→ What to produce:
What lines of the data below hold the string "charge"? Copy each one out.

-------------------------

Se -1.736 -12.442 1.674
Ge -11.118 -3.247 2.218
Ge -5.825 -8.682 2.404
Ge -5.854 -2.956 2.369
Ge -11.556 -8.599 2.458
Se -10.124 -13.149 3.488
Se -13.135 -4.319 3.508
Se -4.396 -13.141 3.623
Se -7.263 -10.108 3.624
Se -4.388 -7.197 3.574
Se -7.241 -4.415 3.608
Se -12.999 -10.001 3.695
Se -10.141 -7.202 3.734
Ge -2.953 -8.609 4.821
Ge -8.672 -2.949 4.804
Ge -8.684 -8.681 4.864
Ge -2.98 -2.962 4.898
Se -13.026 -13.092 5.929
Se -4.342 -10.162 5.937
Se -7.248 -13.063 5.963
Se -10.113 -10.169 6.042
Se -10.143 -4.338 6.03
Se -13.154 -7.193 6.116
Se -7.26 -7.223 6.07
Se -4.43 -4.425 6.07
Ge -14.462 -11.618 7.104
Ge -8.671 -11.625 7.205
Ge -8.714 -5.777 7.27
Ge -14.608 -5.828 7.372
Se -15.862 -13.154 8.25
Se -7.012 -10.226 8.214
Se -12.998 -10.206 8.302
Se -7.277 -15.864 8.415
Se -13.104 -15.964 8.489
Se -10.066 -13.072 8.455
Se -10.146 -7.245 8.452
Se -16.106 -7.23 8.632
Ge -17.242 -11.724 9.506
Ge -11.644 -11.682 9.558

A periodic cell (Ge16PSe32, atomic moments summing to 0.5 μB), relaxed in r2SCAN+rVV10:
49
Lattice="-11.5864 0 0 0 -11.5864 0 -5.7932 -5.7932 9.6418" pbc="T T T"
Ge -0.053 -11.45 0.006
Ge -11.546 -5.958 0.108
Ge -5.821 -5.851 0.083
Se -7.161 -1.44 0.93
Se -10.143 -4.361 1.143
Se -1.47 -1.42 1.113
Se -4.375 -10.159 1.224
Se -4.343 -4.351 1.191
Se -10.149 -10.098 1.251
Se -7.289 -7.263 1.304
Se -1.381 -7.228 1.486
Ge -11.594 -2.869 2.289
Ge -5.75 -2.779 2.265
Ge -5.862 -8.778 2.446
Ge -11.548 -8.741 2.602
Se -10.158 -12.936 3.388
Se -7.319 -4.15 3.372
Se -4.326 -12.964 3.544
Se -7.23 -10.365 3.525
Se -13.022 -4.259 3.573
Se -13.066 -10.187 3.716
Se -4.398 -7.334 3.653
Se -10.021 -7.455 3.868
Ge -8.736 -14.331 4.656
Ge -2.898 -14.414 4.767
Ge -8.704 -9.134 4.946
Ge -14.523 -8.728 4.895
Se -7.107 -6.297 5.643
Se -4.357 -4.293 5.917
Se -10.202 -4.09 5.929
Se -7.259 -13.078 6.014
Se -13.063 -12.996 6.016
Se -10.28 -10.536 6.038
Se -13.075 -7.234 6.038
Se -4.392 -10.155 6.113
P -7.588 -8.188 6.712
Ge -14.519 -5.723 7.167
Ge -8.62 -5.296 7.195
Ge -8.783 -11.822 7.327
Ge -14.52 -11.621 7.278
Se -9.947 -7.018 8.202
Se -13.057 -15.854 8.338
Se -16.016 -7.095 8.4
Se -15.907 -13.135 8.471
Se -13.049 -10.216 8.489
Se -10.202 -13.197 8.624
Se -7.335 -10.424 8.608
Se -7.273 -15.616 8.675
Ge -11.532 -5.71 9.466

A periodic cell (Ge16PSe32, atomic moments summing to 0.5 μB), relaxed in r2SCAN+rVV10:
49
Lattice="-11.5864 0 0 0 -11.5864 0 -5.7932 -5.7932 9.6418" pbc="T T T"
Ge -11.592 -11.64 0.14
Se -9.898 -4.261 0.95
Se -4.504 -4.226 1.034
Se -7.381 -1.462 0.988
Se -4.471 -10.183 1.151
Se -7.326 -7.248 1.171
Se -1.317 -7.177 1.217
Se -10.126 -10.158 1.27
Se -1.317 -1.591 1.411
Ge -5.965 -2.825 2.299
Ge -5.915 -8.753 2.364
Ge -11.196 -2.897 2.407
Ge -11.544 -8.67 2.461
P -2.6 -4.655 3.347
Se -4.459 -7.285 3.511
Se -9.89 -12.942 3.642
Se -4.664 -12.931 3.58
Se -7.291 -10.196 3.624
Se -13.05 -10.096 3.609
Se -7.254 -4.335 3.597
Se -10.085 -7.282 3.712
Se -12.055 -4.479 3.929
Ge -2.979 -8.667 4.749
Ge -3.321 -2.938 4.712
Ge -8.548 -14.431 4.902
Ge -8.655 -8.743 4.89
Se -13.204 -13.197 5.76
Se -4.376 -10.157 5.962
Se -13.206 -7.166 5.984
Se -10.097 -10.178 6.097
Se -7.186 -7.273 6.054
Se -7.15 -12.998 6.165
Se -9.943 -4.235 6.231
Se -4.643 -4.25 6.241
Ge -14.493 -11.68 7.052
Ge -14.656 -5.71 7.204
Ge -8.669 -11.612 7.333
Ge -8.609 -5.853 7.308
Se -12.995 -10.25 8.197
Se -13.081 -15.917 8.328
Se -15.901 -13.04 8.391
Se -10.181 -7.261 8.366
Se -10.129 -13.08 8.501
Se -7.236 -10.135 8.512
Se -15.982 -7.218 8.456
Se -7.313 -16.019 8.674
Ge -11.667 -5.809 9.521
Ge -11.664 -11.643 9.569
Ge -17.25 -11.533 9.623

A periodic cell (Ge16PSe32, charge -1), relaxed in r2SCAN+rVV10:
49
Lattice="-11.5864 0 0 0 -11.5864 0 -5.7932 -5.7932 9.6418" pbc="T T T"
Ge -11.563 -11.563 0.081
Ge -11.332 -5.66 0.156
Se -4.167 -5.172 0.632
Se -4.486 -10.027 1.149
Se -10.064 -10.118 1.231
Se -7.302 -1.327 1.235
Se -1.394 -1.421 1.31
Se -7.495 -7.216 1.416
Se -9.955 -4.21 1.412
Se -1.144 -7.013 1.536
Ge -5.702 -3.055 2.009
Ge -5.914 -8.653 2.44
Ge -11.447 -8.719 2.547
Ge -11.538 -2.849 2.54
Se -4.417 -13.049 3.389
Se -13.053 -10.12 3.577
Se -4.391 -7.221 3.582
Se -13.079 -4.281 3.649
Se -7.187 -4.274 3.559
Se -7.235 -10.16 3.705
Se -10.15 -13.006 3.817
Se -10.121 -7.345 3.922
Ge -3.07 -2.83 4.691
Ge -8.548 -14.464 4.833
Ge -2.93 -8.665 4.758
Ge -8.609 -8.771 5.05
Se -7.021 -13.025 5.932
Se -13.244 -12.907 5.865
Se -4.436 -10.051 5.934
Se -13.115 -7.227 6.007
Se -10.018 -4.349 6.046
Se -4.434 -4.332 5.955
Se -7.188 -7.245 6.186
Se -9.921 -10.274 6.309
Ge -14.631 -11.501 7.17
Ge -14.571 -5.756 7.186
Ge -8.671 -5.792 7.337
Ge -8.253 -11.607 7.406
Se -11.035 -13.328 7.899
Se -13.077 -15.892 8.292
Se -15.975 -7.201 8.443
Se -7.234 -15.913 8.548
Se -15.895 -13.004 8.499
Se -13.241 -10.09 8.469
Se -6.841 -9.999 8.476
Se -10.179 -7.209 8.504
P -9.135 -12.917 9.095
Ge -11.986 -11.829 9.46
Ge -11.71 -17.328 9.612

A periodic cell (Ge16PSe32, charge -1), relaxed in r2SCAN+rVV10:
49
Lattice="-11.5864 0 0 0 -11.5864 0 -5.7932 -5.7932 9.6418" pbc="T T T"
Ge -0.088 -0.105 0.035
Ge -5.57 -0.422 0.264
P -4.436 -9.162 0.687
Se -1.483 -7.208 1.047
Se -10.191 -10.168 1.127
Se -7.36 -6.887 1.155
Se -10.189 -4.348 1.161
Se -4.389 -4.35 1.156
Se -7.324 -1.703 1.21
Se -1.505 -1.499 1.349
Se -4.114 -11.081 1.869
Ge -11.596 -8.618 2.271
Ge -5.783 -8.246 2.32
Ge -11.636 -2.981 2.444
Ge -5.918 -3.125 2.49
Se -7.148 -9.915 3.389
Se -10.152 -7.148 3.445
Se -13.056 -9.945 3.548
Se -10.164 -13.133 3.629
Se -7.384 -4.51 3.715
Se -13.05 -4.448 3.664
Se -4.527 -13.334 3.826
Se -4.412 -6.97 3.786
Ge -8.669 -8.595 4.615
Ge -2.927 -8.496 4.826
Ge -8.733 -2.957 4.878
Ge -14.536 -3.102 4.962
Se -10.101 -10.107 5.734
Se -4.366 -10.129 5.835
Se -13.09 -13.071 5.945
Se -7.272 -13.049 6.02
Se -7.282 -7.257 5.992
Se -13.13 -7.177 6.138
Se -10.196 -4.399 6.056
Se -4.302 -4.446 6.288
Ge -14.516 -11.539 7.076
Ge -8.693 -11.465 7.053
Ge -8.777 -5.903 7.239
Ge -14.339 -5.704 7.722
Se -10.305 -12.797 8.151
Se -13.116 -9.996 8.208
Se -15.957 -12.947 8.332
Se -7.273 -10.06 8.325
Se -10.169 -7.495 8.296
Se -16.11 -7.295 8.402
Se -7.386 -16.047 8.502
Se -12.148 -15.736 9.117
Ge -5.833 -11.521 9.532
Ge -11.698 -11.395 9.475

A periodic cell (Ge16PSe32, charge -2, atomic moments summing to 0.7 μB), relaxed in r2SCAN+rVV10:
49
Lattice="-11.5864 0 0 0 -11.5864 0 -5.7932 -5.7932 9.6418" pbc="T T T"
Ge -5.868 -5.71 0.051
Ge -11.389 -11.593 0.17
Se -4.466 -10.229 0.893
Se -1.322 -7.378 0.969
Se -7.28 -7.256 1.178
Se -10.123 -4.455 1.203
Se -9.978 -10.132 1.347
Se -4.466 -4.276 1.312
Se -1.348 -1.457 1.277
Se -7.363 -1.434 1.293
Ge -5.799 -8.793 2.245
Ge -11.587 -3.006 2.449
Ge -11.4 -8.525 2.49
Ge -5.844 -2.77 2.532
Se -4.093 -7.393 3.109
Se -12.93 -10.129 3.433
Se -10.16 -13.067 3.582
Se -7.173 -10.142 3.55
Se -7.351 -4.275 3.638
Se -4.291 -13.026 3.671
Se -13.054 -4.333 3.67
Se -9.802 -7.132 4.239
Ge -2.877 -8.779 4.599
Ge -8.773 -14.447 4.905
Ge -14.443 -14.472 5.076
Ge -8.187 -8.759 5.308
Se -6.093 -6.883 5.536
Se -4.545 -4.72 5.711
Se -12.82 -12.766 5.861
Se -10.119 -10.334 5.886
Se -4.299 -10.113 5.939
Se -13.14 -7.324 5.899
Se -7.285 -13.074 6.12
Se -10.312 -3.948 6.355
Ge -9.495 -6.158 6.48
Ge -14.35 -11.508 7.11
Ge -14.671 -5.957 7.109
Ge -8.758 -11.597 7.276
P -7.388 -6.705 7.359
Se -13.241 -16.005 8.242
Se -15.841 -12.977 8.243
Se -7.056 -16.235 8.348
Se -10.552 -7.386 8.261
Se -7.219 -10.132 8.388
Se -13.077 -10.053 8.479
Se -15.809 -7.369 8.634
Se -10.118 -12.966 8.656
Ge -5.739 -11.609 9.52
Ge -11.829 -5.863 9.505

A periodic cell (Ge16PSe32, charge -2, atomic moments summing to 0.6 μB), relaxed in r2SCAN+rVV10:
49
Lattice="-11.5864 0 0 0 -11.5864 0 -5.7932 -5.7932 9.6418" pbc="T T T"
Ge -11.587 -5.689 0.025
Ge -5.99 -5.437 0.161
P -7.119 -8.306 0.486
Se -10.187 -10.205 1.036
Se -7.141 -1.44 1.032
Se -1.45 -7.237 1.132
Se -4.248 -4.129 1.101
Se -4.129 -10.54 1.278
Se -1.51 -1.452 1.306
Se -10.171 -4.357 1.392
Se -7.489 -6.384 1.713
Ge -5.786 -9.119 2.205
Ge -11.604 -8.749 2.289
Ge -5.68 -2.732 2.387
Ge -11.603 -2.84 2.495
Se -4.465 -7.45 3.326
Se -13.018 -10.179 3.521
Se -10.1 -7.394 3.528
Se -10.138 -12.951 3.645
Se -4.283 -12.953 3.709
Se -7.2 -10.367 3.694
Se -13.032 -4.288 3.709
Se -7.12 -4.116 3.655
Ge -2.945 -8.703 4.655
Ge -8.655 -8.85 4.769
Ge -2.968 -14.506 4.926
Ge -8.612 -14.314 4.884
Se -7.197 -7.26 5.788
Se -13.183 -7.21 5.849
Se -4.344 -10.14 5.93
Se -10.042 -4.354 5.854
Se -10.078 -10.196 6.048
Se -13.078 -13.038 6.068
Se -4.382 -4.368 6.086
Se -7.304 -12.964 6.245
Ge -8.621 -5.857 7.05
Ge -14.453 -11.468 7.22
Ge -14.533 -5.879 7.391
Ge -8.897 -11.681 7.625
Se -12.445 -16.094 8.015
Se -13.001 -9.904 8.233
Se -9.935 -7.42 8.237
Se -7.259 -16.012 8.349
Se -7.135 -10.089 8.358
Se -16.221 -7.461 8.353
Se -15.849 -12.896 8.493
Se -10.958 -13.249 8.912
Ge -11.329 -5.956 9.464
Ge -5.885 -5.927 9.582

A periodic cell (Ge16PSe32, charge -3), relaxed in r2SCAN+rVV10:
49
Lattice="-11.5864 0 0 0 -11.5864 0 -5.7932 -5.7932 9.6418" pbc="T T T"
Ge -11.458 -5.905 0.031
Ge -5.814 -11.543 0.054
Se -9.897 -4.249 0.734
Se -4.399 -4.394 0.943
Se -10.154 -10.115 1.243
Se -7.021 -7.254 1.211
Se -7.218 -1.444 1.266
Se -1.54 -1.174 1.314
Se -4.343 -10.228 1.365
Se -1.282 -7.087 1.545
Ge -11.643 -2.881 2.198
Ge -5.755 -3.062 2.261
Ge -5.74 -8.675 2.543
Ge -11.53 -8.744 2.588
Se -4.418 -13.13 3.53
Se -7.283 -4.419 3.492
Se -13.163 -4.239 3.502
Se -10.202 -13.04 3.601
Se -7.256 -10.157 3.669
Se -12.986 -10.144 3.787
Se -10.059 -7.363 3.829
Se -4.234 -7.445 3.878
Ge -8.677 -2.889 4.667
Ge -2.951 -2.899 4.798
Ge -8.646 -8.826 5.041
Ge -14.326 -8.838 5.324
Se -13.048 -6.652 5.632
Se -7.148 -13.053 5.781
Se -4.468 -10.489 5.84
Se -10.089 -4.379 5.878
Se -13.1 -13.064 6.076
Se -4.42 -4.222 6.136
Se -7.237 -7.295 6.215
Se -10.075 -10.307 6.271
Ge -14.443 -5.638 7.221
Ge -14.773 -11.856 7.264
Ge -8.551 -11.882 7.298
Ge -8.707 -5.726 7.251
Se -13.236 -8.94 7.639
Se -7.263 -15.83 8.41
Se -16.204 -13.366 8.396
Se -10.18 -7.159 8.425
Se -7.163 -10.331 8.463
Se -15.823 -7.134 8.47
Se -13.047 -15.827 8.572
Se -9.551 -13.452 8.654
P -13.744 -10.65 8.948
Ge -11.48 -11.813 9.131
Ge -5.838 -17.315 9.619

A periodic cell (Ge16PSe32, charge -3, atomic moments summing to 1.3 μB), relaxed in r2SCAN+rVV10:
49
Lattice="-11.5864 0 0 0 -11.5864 0 -5.7932 -5.7932 9.6418" pbc="T T T"
Ge -11.519 -5.921 0.049
Ge -5.81 -11.543 0.087
Se -4.422 -4.419 0.991
Se -10.046 -4.257 0.95
Se -1.453 -1.317 1.129
Se -10.151 -10.161 1.237
Se -7.137 -7.277 1.274
Se -7.223 -1.436 1.312
Se -4.344 -10.205 1.368
Se -1.366 -7.187 1.462
Ge -5.764 -3.04 2.308
Ge -11.605 -2.852 2.265
Ge -11.587 -8.8 2.551
Ge -5.737 -8.659 2.56
Se -13.126 -4.282 3.411
Se -4.372 -13.118 3.515
Se -7.261 -4.406 3.55
Se -10.171 -13.043 3.61
Se -7.248 -10.15 3.673
Se -10.077 -7.356 3.702
Se -12.998 -10.183 3.76
Se -4.294 -7.374 3.827
Ge -8.673 -2.911 4.748
Ge -2.887 -2.905 4.747
Ge -8.675 -8.785 4.964
Ge -14.34 -8.788 5.332
Se -12.825 -6.572 5.695
Se -7.155 -13.022 5.825
Se -4.485 -10.55 5.89
Se -10.139 -4.413 5.89
Se -13.073 -13.098 6.061
Se -4.316 -4.234 6.093
Se -10.1 -10.251 6.199
Se -7.273 -7.286 6.169
Ge -14.309 -5.632 7.183
Ge -14.75 -11.872 7.266
Ge -8.591 -11.788 7.259
Ge -8.73 -5.745 7.259
Se -13.117 -8.936 7.676
Se -7.259 -15.833 8.37
Se -15.767 -7.13 8.382
Se -16.172 -13.366 8.471
Se -9.76 -13.355 8.513
Se -7.211 -10.304 8.497
Se -10.164 -7.175 8.481
Se -13.046 -15.816 8.648
P -13.688 -10.657 8.92
Ge -11.594 -11.795 9.348
Ge -5.771 -5.733 9.528

A periodic cell (Ge16PSe32, charge -1), relaxed in r2SCAN+rVV10:
49
Lattice="-11.5864 0 0 0 -11.5864 0 -5.7932 -5.7932 9.6418" pbc="T T T"
Ge -5.764 -11.585 0.01
Ge -11.634 -5.877 0.09
Se -4.362 -4.431 1.121
Se -1.452 -1.369 1.094
Se -10.161 -10.173 1.234
Se -10.207 -4.311 1.198
Se -7.195 -1.463 1.224
Se -4.287 -10.216 1.253
Se -7.102 -7.37 1.358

-------------------------

→ Solution to the exercise:
A periodic cell (Ge16PSe32, charge -1), relaxed in r2SCAN+rVV10:
A periodic cell (Ge16PSe32, charge -1), relaxed in r2SCAN+rVV10:
A periodic cell (Ge16PSe32, charge -2, atomic moments summing to 0.7 μB), relaxed in r2SCAN+rVV10:
A periodic cell (Ge16PSe32, charge -2, atomic moments summing to 0.6 μB), relaxed in r2SCAN+rVV10:
A periodic cell (Ge16PSe32, charge -3), relaxed in r2SCAN+rVV10:
A periodic cell (Ge16PSe32, charge -3, atomic moments summing to 1.3 μB), relaxed in r2SCAN+rVV10:
A periodic cell (Ge16PSe32, charge -1), relaxed in r2SCAN+rVV10:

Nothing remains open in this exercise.